→ Problem to solve:
Below are some records. Print exactly the lines between the one holding "[DFT-PBE] Nb (space" and the one holding "[DFT-PBEsol] α-quartz SiO2", inclusive, and nothing else.

===== Raw data =====

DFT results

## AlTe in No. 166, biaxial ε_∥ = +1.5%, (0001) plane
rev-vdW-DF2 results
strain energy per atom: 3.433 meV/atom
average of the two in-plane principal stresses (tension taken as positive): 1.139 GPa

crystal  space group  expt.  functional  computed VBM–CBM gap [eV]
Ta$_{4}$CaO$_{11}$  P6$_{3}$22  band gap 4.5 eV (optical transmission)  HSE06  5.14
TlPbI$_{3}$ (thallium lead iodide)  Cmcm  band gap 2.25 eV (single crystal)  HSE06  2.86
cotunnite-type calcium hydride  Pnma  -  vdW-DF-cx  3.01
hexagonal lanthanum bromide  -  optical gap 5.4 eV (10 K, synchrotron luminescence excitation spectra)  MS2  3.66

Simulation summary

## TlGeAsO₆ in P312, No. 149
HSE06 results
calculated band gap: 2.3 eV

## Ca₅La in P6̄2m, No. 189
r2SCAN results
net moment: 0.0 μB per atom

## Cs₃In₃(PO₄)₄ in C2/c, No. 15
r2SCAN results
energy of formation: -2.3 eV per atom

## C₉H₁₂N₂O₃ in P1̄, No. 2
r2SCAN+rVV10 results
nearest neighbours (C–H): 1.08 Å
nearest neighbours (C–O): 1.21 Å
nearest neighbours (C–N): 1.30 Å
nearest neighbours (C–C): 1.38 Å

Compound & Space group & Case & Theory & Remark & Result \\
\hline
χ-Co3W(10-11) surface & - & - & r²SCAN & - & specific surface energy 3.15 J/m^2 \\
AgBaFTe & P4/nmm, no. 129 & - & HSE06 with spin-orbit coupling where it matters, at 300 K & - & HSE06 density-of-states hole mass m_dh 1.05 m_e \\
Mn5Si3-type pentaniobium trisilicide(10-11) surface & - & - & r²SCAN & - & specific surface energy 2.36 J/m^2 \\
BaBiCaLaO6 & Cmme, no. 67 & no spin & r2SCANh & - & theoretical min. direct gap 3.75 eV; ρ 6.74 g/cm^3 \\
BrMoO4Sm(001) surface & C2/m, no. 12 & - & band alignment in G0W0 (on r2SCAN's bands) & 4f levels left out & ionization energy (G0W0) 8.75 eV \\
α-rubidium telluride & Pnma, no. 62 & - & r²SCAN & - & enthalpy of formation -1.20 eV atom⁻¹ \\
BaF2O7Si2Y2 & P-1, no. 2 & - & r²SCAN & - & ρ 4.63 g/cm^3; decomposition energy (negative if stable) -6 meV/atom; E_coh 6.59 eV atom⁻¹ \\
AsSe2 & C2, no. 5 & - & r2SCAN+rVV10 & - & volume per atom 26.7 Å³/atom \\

=====
===== Raw data =====

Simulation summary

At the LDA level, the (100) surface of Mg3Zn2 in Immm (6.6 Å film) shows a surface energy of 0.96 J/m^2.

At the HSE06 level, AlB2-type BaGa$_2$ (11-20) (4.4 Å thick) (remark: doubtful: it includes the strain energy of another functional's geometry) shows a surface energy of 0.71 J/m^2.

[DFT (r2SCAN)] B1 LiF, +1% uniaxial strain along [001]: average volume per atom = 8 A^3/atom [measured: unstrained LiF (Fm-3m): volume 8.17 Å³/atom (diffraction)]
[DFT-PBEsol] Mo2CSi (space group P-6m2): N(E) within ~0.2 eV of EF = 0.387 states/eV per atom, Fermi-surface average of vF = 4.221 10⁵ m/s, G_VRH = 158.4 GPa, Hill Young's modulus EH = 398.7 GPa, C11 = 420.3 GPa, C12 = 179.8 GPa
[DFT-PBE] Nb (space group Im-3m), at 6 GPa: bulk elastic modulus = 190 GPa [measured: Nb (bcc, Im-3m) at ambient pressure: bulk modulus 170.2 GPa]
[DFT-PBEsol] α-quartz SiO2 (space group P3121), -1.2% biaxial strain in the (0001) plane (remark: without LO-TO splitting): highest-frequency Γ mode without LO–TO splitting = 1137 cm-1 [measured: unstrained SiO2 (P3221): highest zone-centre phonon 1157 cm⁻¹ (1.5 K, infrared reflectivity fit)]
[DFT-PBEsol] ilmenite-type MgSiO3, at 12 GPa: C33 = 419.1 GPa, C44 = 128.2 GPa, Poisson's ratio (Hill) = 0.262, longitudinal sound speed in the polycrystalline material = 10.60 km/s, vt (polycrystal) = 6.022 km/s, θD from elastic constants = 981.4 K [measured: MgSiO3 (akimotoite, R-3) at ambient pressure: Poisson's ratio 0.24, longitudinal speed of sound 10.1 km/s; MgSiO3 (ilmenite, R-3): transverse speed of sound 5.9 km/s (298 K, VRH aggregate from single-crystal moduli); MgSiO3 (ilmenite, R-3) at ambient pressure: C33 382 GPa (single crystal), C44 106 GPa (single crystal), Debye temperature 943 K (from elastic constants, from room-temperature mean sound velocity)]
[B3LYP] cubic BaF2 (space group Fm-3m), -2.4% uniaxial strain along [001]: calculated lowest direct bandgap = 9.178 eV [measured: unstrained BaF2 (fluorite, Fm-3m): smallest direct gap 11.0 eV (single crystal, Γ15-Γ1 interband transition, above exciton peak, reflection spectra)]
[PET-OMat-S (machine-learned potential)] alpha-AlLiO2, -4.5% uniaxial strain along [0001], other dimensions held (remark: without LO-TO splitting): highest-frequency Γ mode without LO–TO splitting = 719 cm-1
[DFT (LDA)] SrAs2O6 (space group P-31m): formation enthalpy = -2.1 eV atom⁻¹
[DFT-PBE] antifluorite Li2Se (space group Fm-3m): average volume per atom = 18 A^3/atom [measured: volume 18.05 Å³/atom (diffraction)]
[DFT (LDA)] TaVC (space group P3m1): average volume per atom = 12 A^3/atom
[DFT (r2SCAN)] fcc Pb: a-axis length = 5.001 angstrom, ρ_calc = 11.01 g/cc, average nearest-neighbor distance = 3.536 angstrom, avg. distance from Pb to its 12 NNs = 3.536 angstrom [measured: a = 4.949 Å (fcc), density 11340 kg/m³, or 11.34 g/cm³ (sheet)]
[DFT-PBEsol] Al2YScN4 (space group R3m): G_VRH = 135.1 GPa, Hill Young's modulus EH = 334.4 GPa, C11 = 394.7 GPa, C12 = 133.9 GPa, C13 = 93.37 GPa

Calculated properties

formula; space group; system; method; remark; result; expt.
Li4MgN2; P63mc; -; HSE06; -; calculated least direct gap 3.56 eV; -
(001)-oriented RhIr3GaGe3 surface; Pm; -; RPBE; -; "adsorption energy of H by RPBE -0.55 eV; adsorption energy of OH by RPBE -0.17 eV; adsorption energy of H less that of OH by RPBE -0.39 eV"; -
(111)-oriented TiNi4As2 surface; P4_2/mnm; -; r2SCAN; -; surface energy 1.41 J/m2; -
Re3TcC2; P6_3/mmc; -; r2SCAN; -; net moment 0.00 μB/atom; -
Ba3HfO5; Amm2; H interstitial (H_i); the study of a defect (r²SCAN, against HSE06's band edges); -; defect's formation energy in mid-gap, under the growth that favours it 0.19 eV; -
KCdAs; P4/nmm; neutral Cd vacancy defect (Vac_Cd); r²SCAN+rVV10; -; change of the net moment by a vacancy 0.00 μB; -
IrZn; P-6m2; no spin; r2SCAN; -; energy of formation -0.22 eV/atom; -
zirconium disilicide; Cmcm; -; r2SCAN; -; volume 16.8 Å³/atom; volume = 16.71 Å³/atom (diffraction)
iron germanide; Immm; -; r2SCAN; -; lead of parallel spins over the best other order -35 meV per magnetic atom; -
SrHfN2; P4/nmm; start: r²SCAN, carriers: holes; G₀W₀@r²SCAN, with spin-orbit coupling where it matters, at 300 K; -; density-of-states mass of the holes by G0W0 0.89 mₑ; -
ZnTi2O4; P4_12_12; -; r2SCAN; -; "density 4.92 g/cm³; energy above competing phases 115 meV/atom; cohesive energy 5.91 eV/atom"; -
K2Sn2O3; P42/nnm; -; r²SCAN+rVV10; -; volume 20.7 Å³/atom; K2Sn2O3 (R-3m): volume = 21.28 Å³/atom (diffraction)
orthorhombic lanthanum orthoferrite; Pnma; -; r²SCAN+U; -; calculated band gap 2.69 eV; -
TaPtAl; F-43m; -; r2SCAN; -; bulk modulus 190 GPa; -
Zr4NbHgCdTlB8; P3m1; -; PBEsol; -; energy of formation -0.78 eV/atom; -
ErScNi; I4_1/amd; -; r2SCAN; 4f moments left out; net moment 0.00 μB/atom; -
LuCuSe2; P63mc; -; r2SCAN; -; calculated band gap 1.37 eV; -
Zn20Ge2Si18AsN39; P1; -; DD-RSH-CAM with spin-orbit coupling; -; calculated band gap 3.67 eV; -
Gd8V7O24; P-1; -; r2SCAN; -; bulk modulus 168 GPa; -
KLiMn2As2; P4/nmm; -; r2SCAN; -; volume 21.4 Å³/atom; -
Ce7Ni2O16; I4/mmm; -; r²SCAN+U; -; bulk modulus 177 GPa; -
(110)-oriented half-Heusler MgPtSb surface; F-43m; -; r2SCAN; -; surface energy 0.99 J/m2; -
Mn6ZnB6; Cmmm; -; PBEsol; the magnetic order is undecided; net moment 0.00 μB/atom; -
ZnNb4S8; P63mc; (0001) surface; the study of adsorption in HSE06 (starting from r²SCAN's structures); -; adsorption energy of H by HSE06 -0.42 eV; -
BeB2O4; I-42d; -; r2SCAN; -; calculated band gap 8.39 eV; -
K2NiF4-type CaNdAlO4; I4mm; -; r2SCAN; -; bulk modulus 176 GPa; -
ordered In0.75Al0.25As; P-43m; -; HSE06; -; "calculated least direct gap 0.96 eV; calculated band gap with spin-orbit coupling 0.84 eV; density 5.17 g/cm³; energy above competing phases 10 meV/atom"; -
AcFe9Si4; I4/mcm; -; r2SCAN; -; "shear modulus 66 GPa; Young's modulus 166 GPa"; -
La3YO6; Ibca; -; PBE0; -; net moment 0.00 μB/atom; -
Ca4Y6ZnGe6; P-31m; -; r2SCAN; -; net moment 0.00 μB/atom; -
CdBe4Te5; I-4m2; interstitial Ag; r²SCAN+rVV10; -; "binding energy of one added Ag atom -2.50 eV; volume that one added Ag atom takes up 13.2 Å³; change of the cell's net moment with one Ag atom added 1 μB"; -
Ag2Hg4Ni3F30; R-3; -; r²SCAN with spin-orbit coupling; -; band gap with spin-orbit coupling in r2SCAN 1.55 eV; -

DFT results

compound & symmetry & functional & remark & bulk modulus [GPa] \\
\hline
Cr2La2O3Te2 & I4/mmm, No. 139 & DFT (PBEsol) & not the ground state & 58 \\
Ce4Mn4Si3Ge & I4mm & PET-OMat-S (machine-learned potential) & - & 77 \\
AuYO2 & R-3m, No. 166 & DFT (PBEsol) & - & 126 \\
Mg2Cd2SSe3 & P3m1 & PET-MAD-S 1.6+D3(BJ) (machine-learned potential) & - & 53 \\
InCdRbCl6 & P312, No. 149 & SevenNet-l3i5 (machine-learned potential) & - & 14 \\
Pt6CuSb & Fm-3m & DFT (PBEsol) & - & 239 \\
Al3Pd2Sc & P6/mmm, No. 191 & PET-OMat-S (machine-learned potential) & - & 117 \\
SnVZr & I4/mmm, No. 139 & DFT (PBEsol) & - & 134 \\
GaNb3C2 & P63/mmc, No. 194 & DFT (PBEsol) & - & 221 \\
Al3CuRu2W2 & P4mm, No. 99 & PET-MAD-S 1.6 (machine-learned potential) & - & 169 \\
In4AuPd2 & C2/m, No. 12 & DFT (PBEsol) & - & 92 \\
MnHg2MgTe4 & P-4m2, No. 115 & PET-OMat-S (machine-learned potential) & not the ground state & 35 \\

=====

→ Solution:
[DFT-PBE] Nb (space group Im-3m), at 6 GPa: bulk elastic modulus = 190 GPa [measured: Nb (bcc, Im-3m) at ambient pressure: bulk modulus 170.2 GPa]
[DFT-PBEsol] α-quartz SiO2 (space group P3121), -1.2% biaxial strain in the (0001) plane (remark: without LO-TO splitting): highest-frequency Γ mode without LO–TO splitting = 1137 cm-1 [measured: unstrained SiO2 (P3221): highest zone-centre phonon 1157 cm⁻¹ (1.5 K, infrared reflectivity fit)]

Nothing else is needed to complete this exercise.